Except the second to last turn.
Which I missed.
I kept going for 7 minutes at full speed until I hit a city called "Hell". I'd biked to Hell. And then I had to get back. I was discouraged. Who wouldn't if they'd been to Hell and back? SRSLY. That was tough. I had to go up two rollers back to the race route. I wanted to quit, and in my heart, I know that at that point, I stopped going as hard. I didn't want to give it my all, since I knew I'd messed up. I was AT LEAST 15 minutes, and perhaps 20 minutes off my time.
Whereas before, I was in the top 10 where the race is thin and there is lots of space, I was in a group of tens and tens of riders chocking the roads for space and I had to ride the last 3 miles back to T2. I was pissed, and I sprinted like all hell to the get off my bike.
Luckily I saw my Melissa (my wife) and Tom, a friend and neighbor, on the way back in, because I was so close to giving up, and seeing them helped start putting me back in the race.
The second transition was a battle.

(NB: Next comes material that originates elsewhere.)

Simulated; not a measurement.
{"series": "Capture at the (+1/0) level of Te_Si in silicon, alone and with a neighbouring defect", "what_changes": "the neighbour", "about": "These values are gathered from the members' own records, and the series may have further members that aren't given here. A pair of members is compared in the methods that have both. The methods disagree on it if two put it in opposite orders, each by more than any stated margin, and it's otherwise too close to tell if one is within that margin. Signs are counted likewise. A percentage is null where the mean size is within the margin. Agreement between methods doesn't show that they're right.", "quantities": [{"quantity": "the level above the valence band, in eV", "methods_and_checks": ["DFT, in supercells of 120 to 224 sites, with the screened hybrid HSE06, r²SCAN with 1/ε∞ of exact exchange (DD-r²SCAN), the middle-range hybrid HISS and plain r²SCAN. Each has its own band edges and its own curves, along the line between the two charges' minima. A small v is a vacancy. HSE06's levels passed their lab check, missing 55 measured ones, mostly in Si, Ge and GaN, by 0.13 eV on average (10% of the gap), while HISS's and r²SCAN's failed it. HSE06's differences within a host missed by 0.14 eV, nearly their own mean size, its only three in oxides were about 0.4 eV too shallow, and no gate oxide or silicon nitride was checked."], "members": [{"member": "Te_Si", "HSE06": 1.01, "DD-r²SCAN": 0.97, "HISS": 1.3, "r²SCAN": 0.67}, {"member": "Te_Si–v_Si", "note": "Its own record has further notes.", "HSE06": 0.51, "DD-r²SCAN": 0.46, "HISS": 0.68, "r²SCAN": 0.27}, {"member": "Au_Si–Te_Si", "note": "Its own record has further notes.", "HSE06": 0.46, "DD-r²SCAN": 0.47, "HISS": 0.63, "r²SCAN": 0.29}], "agreement": {"margin": 0.03, "all methods": {"on_each_member's_sign": {"agree": 3, "disagree": 0}, "on_each_pair's_order": {"agree": 2, "disagree": 0, "too_close_to_tell": 1}}, "DD-r²SCAN against HSE06": {"on_each_member's_sign": {"agree": 3, "disagree": 0}, "on_each_pair's_order": {"agree": 2, "disagree": 0, "too_close_to_tell": 1}, "mean_difference": -0.0267, "mean_absolute_difference_as_percent_of_the_mean_size": 5.1, "mean_absolute_difference_in_changes_between_members_as_percent_of_their_mean_size": 10.9}, "HISS against HSE06": {"on_each_member's_sign": {"agree": 3, "disagree": 0}, "on_each_pair's_order": {"agree": 3, "disagree": 0}, "mean_difference": 0.21, "mean_absolute_difference_as_percent_of_the_mean_size": 31.8, "mean_absolute_difference_in_changes_between_members_as_percent_of_their_mean_size": 21.8}, "r²SCAN against HSE06": {"on_each_member's_sign": {"agree": 3, "disagree": 0}, "on_each_pair's_order": {"agree": 2, "disagree": 0, "too_close_to_tell": 1}, "mean_difference": -0.25, "mean_absolute_difference_as_percent_of_the_mean_size": 37.9, "mean_absolute_difference_in_changes_between_members_as_percent_of_their_mean_size": 30.9}}}, {"quantity": "the mean of the two charges' relaxation energies, in eV", "methods_and_checks": ["DFT, in supercells of 120 to 224 sites, with the screened hybrid HSE06, r²SCAN with 1/ε∞ of exact exchange (DD-r²SCAN), the middle-range hybrid HISS and plain r²SCAN. Each has its own band edges and its own curves, along the line between the two charges' minima. A small v is a vacancy. These missed their lab check: 20 in HSE06, mostly in GaN, were too large by 0.17 eV on average (53% of their mean), as an offset and not a factor, though changes within a host were good to 28%."], "members": [{"member": "Te_Si", "HSE06": 0.02, "DD-r²SCAN": 0.02, "HISS": 0.01, "r²SCAN": 0.01}, {"member": "Te_Si–v_Si", "note": "Its own record has further notes.", "HSE06": 0.23, "DD-r²SCAN": 0.19, "HISS": 0.21, "r²SCAN": 0.16}, {"member": "Au_Si–Te_Si", "note": "Its own record has further notes.", "HSE06": 0.16, "DD-r²SCAN": 0.15, "HISS": 0.18, "r²SCAN": 0.12}], "agreement": {"margin": 0.03, "all methods": {"on_each_member's_sign": {"agree": 2, "disagree": 0, "too_close_to_tell": 1}, "on_each_pair's_order": {"agree": 2, "disagree": 0, "too_close_to_tell": 1}}, "DD-r²SCAN against HSE06": {"on_each_member's_sign": {"agree": 2, "disagree": 0, "too_close_to_tell": 1}, "on_each_pair's_order": {"agree": 3, "disagree": 0}, "mean_difference": -0.0167, "mean_absolute_difference_as_percent_of_the_mean_size": 12.2, "mean_absolute_difference_in_changes_between_members_as_percent_of_their_mean_size": 19.0}, "HISS against HSE06": {"on_each_member's_sign": {"agree": 2, "disagree": 0, "too_close_to_tell": 1}, "on_each_pair's_order": {"agree": 2, "disagree": 0, "too_close_to_tell": 1}, "mean_difference": -0.00333, "mean_absolute_difference_as_percent_of_the_mean_size": 12.2, "mean_absolute_difference_in_changes_between_members_as_percent_of_their_mean_size": 19.0}, "r²SCAN against HSE06": {"on_each_member's_sign": {"agree": 2, "disagree": 0, "too_close_to_tell": 1}, "on_each_pair's_order": {"agree": 3, "disagree": 0}, "mean_difference": -0.04, "mean_absolute_difference_as_percent_of_the_mean_size": 29.3, "mean_absolute_difference_in_changes_between_members_as_percent_of_their_mean_size": 28.6}}}, {"quantity": "the classical barrier to capturing an electron, in eV, where the level is in the gap and the curves give one under 2.5", "methods_and_checks": ["DFT, in supercells of 120 to 224 sites, with the screened hybrid HSE06, r²SCAN with 1/ε∞ of exact exchange (DD-r²SCAN), the middle-range hybrid HISS and plain r²SCAN. Each has its own band edges and its own curves, along the line between the two charges' minima. A small v is a vacancy. These missed their lab check: half of 16 in HSE06 were 0.12 to 2.3 eV where the measured activation energy is under 0.09, so a high one doesn't show that the real capture is slow."], "members": [{"member": "Te_Si", "note": "HSE06's rests on an extended curve.", "HSE06": 0.37, "DD-r²SCAN": 0.73, "HISS": 0.34, "r²SCAN": 0.31}, {"member": "Te_Si–v_Si", "note": "Its own record has further notes. HSE06's rests on an extended curve.", "HSE06": 0.22, "DD-r²SCAN": 0.42, "HISS": 0.31, "r²SCAN": 0.16}, {"member": "Au_Si–Te_Si", "note": "Its own record has further notes. HSE06's rests on an extended curve.", "HSE06": 0.49, "DD-r²SCAN": 0.53, "HISS": 0.62, "r²SCAN": 0.26}], "agreement": {"margin": 0.03, "all methods": {"on_each_member's_sign": {"agree": 3, "disagree": 0}, "on_each_pair's_order": {"agree": 1, "disagree": 1, "too_close_to_tell": 1}}, "DD-r²SCAN against HSE06": {"on_each_member's_sign": {"agree": 3, "disagree": 0}, "on_each_pair's_order": {"agree": 2, "disagree": 1}, "mean_difference": 0.2, "mean_absolute_difference_as_percent_of_the_mean_size": 55.6, "mean_absolute_difference_in_changes_between_members_as_percent_of_their_mean_size": 118.5}, "HISS against HSE06": {"on_each_member's_sign": {"agree": 3, "disagree": 0}, "on_each_pair's_order": {"agree": 2, "disagree": 0, "too_close_to_tell": 1}, "mean_difference": 0.0633, "mean_absolute_difference_as_percent_of_the_mean_size": 23.1, "mean_absolute_difference_in_changes_between_members_as_percent_of_their_mean_size": 59.3}, "r²SCAN against HSE06": {"on_each_member's_sign": {"agree": 3, "disagree": 0}, "on_each_pair's_order": {"agree": 2, "disagree": 1}, "mean_difference": -0.117, "mean_absolute_difference_as_percent_of_the_mean_size": 32.4, "mean_absolute_difference_in_changes_between_members_as_percent_of_their_mean_size": 63.0}}}, {"quantity": "the classical barrier to capturing a hole, in eV, where the level is in the gap and the curves give one under 2.5", "methods_and_checks": ["DFT, in supercells of 120 to 224 sites, with the screened hybrid HSE06, r²SCAN with 1/ε∞ of exact exchange (DD-r²SCAN), the middle-range hybrid HISS and plain r²SCAN. Each has its own band edges and its own curves, along the line between the two charges' minima. A small v is a vacancy. These missed their lab check: half of 16 in HSE06 were 0.12 to 2.3 eV where the measured activation energy is under 0.09, so a high one doesn't show that the real capture is slow."], "members": [{"member": "Te_Si", "note": "HSE06's is over 2.5."}, {"member": "Te_Si–v_Si", "note": "Its own record has further notes. HSE06's rests on an extended curve.", "HSE06": 0.11, "DD-r²SCAN": 0.11, "r²SCAN": 0.04}, {"member": "Au_Si–Te_Si", "note": "Its own record has further notes. HSE06's rests on an extended curve.", "HSE06": 0.17, "DD-r²SCAN": 0.2, "HISS": 0.32, "r²SCAN": 0.05}], "agreement": {"margin": 0.03, "all methods": {"on_each_member's_sign": {"agree": 2, "disagree": 0}, "on_each_pair's_order": {"agree": 0, "disagree": 0, "too_close_to_tell": 1}}, "DD-r²SCAN against HSE06": {"on_each_member's_sign": {"agree": 2, "disagree": 0}, "on_each_pair's_order": {"agree": 1, "disagree": 0}, "mean_difference": 0.015, "mean_absolute_difference_as_percent_of_the_mean_size": 10.7, "mean_absolute_difference_in_changes_between_members_as_percent_of_their_mean_size": 50.0}, "r²SCAN against HSE06": {"on_each_member's_sign": {"agree": 2, "disagree": 0}, "on_each_pair's_order": {"agree": 0, "disagree": 0, "too_close_to_tell": 1}, "mean_difference": -0.095, "mean_absolute_difference_as_percent_of_the_mean_size": 67.9, "mean_absolute_difference_in_changes_between_members_as_percent_of_their_mean_size": 83.3}}}]}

I wanted to quit, but I forced myself to rack the bike, put on some socks (at this point, I wanted to be comfortable rather than fast), and my shoes. I was slow, but I needed that mental space to be ready.
I saw Melissa and Tom again, 2 minutes later, and this guy behind me said, "are your legs cramped?" I think he was playing some mind game. That put me back in. I remembered that I always tell my kids, "what matters is that you do your best at everything. It is easy to win without trying, and easy to feel bad if you do your best and you loose. What is important is doing your best, because that's real courage and that's what eventually will make you and the world around you happiest."
So I decided then and there to do my best.
And it was. I ran ran ran. It was a really hard trail run with lots and lots of hills, and since I was now in the middle of the pack, a lot of runners. The trails were packed. People everywhere. One runner in front of me tripped and fell and blocked the narrow trail for a long 10 seconds. There was little room to pass, and you could hardly see the giant hills ahead.
But pass I did, and over those hills I ran. For the first time in my running life, I passed people! I passed people my age too! I lost track of how many folks I passed, but it was at least 15, but perhaps more. I was only passed twice! I ran and ran and ran, and never lost sight of that guy who asked me if my legs were sore. It was only a 8minute mile run, but it was on trails, and afterwards, I realized that I could probably go even harder if I was on open trail rather than in congestion. I felt great, and I finished strong.
So my attempt at a good placing was bust. But the race was a real triumph. I defeated my greatest enemy, at least for the time being: my fear of doing my best.
That's why I race. Not to win, but to beat my fears of myself. To put it all out on the line, even when it is tough.
I'm even more excited now than ever. No more excuses, and no more missed routes. I'm off to race in two more weeks, and I want to have the courage to put it all out on the line, but next time, the whole race through.
I'm proud of my mid level finish, with the herculean effort.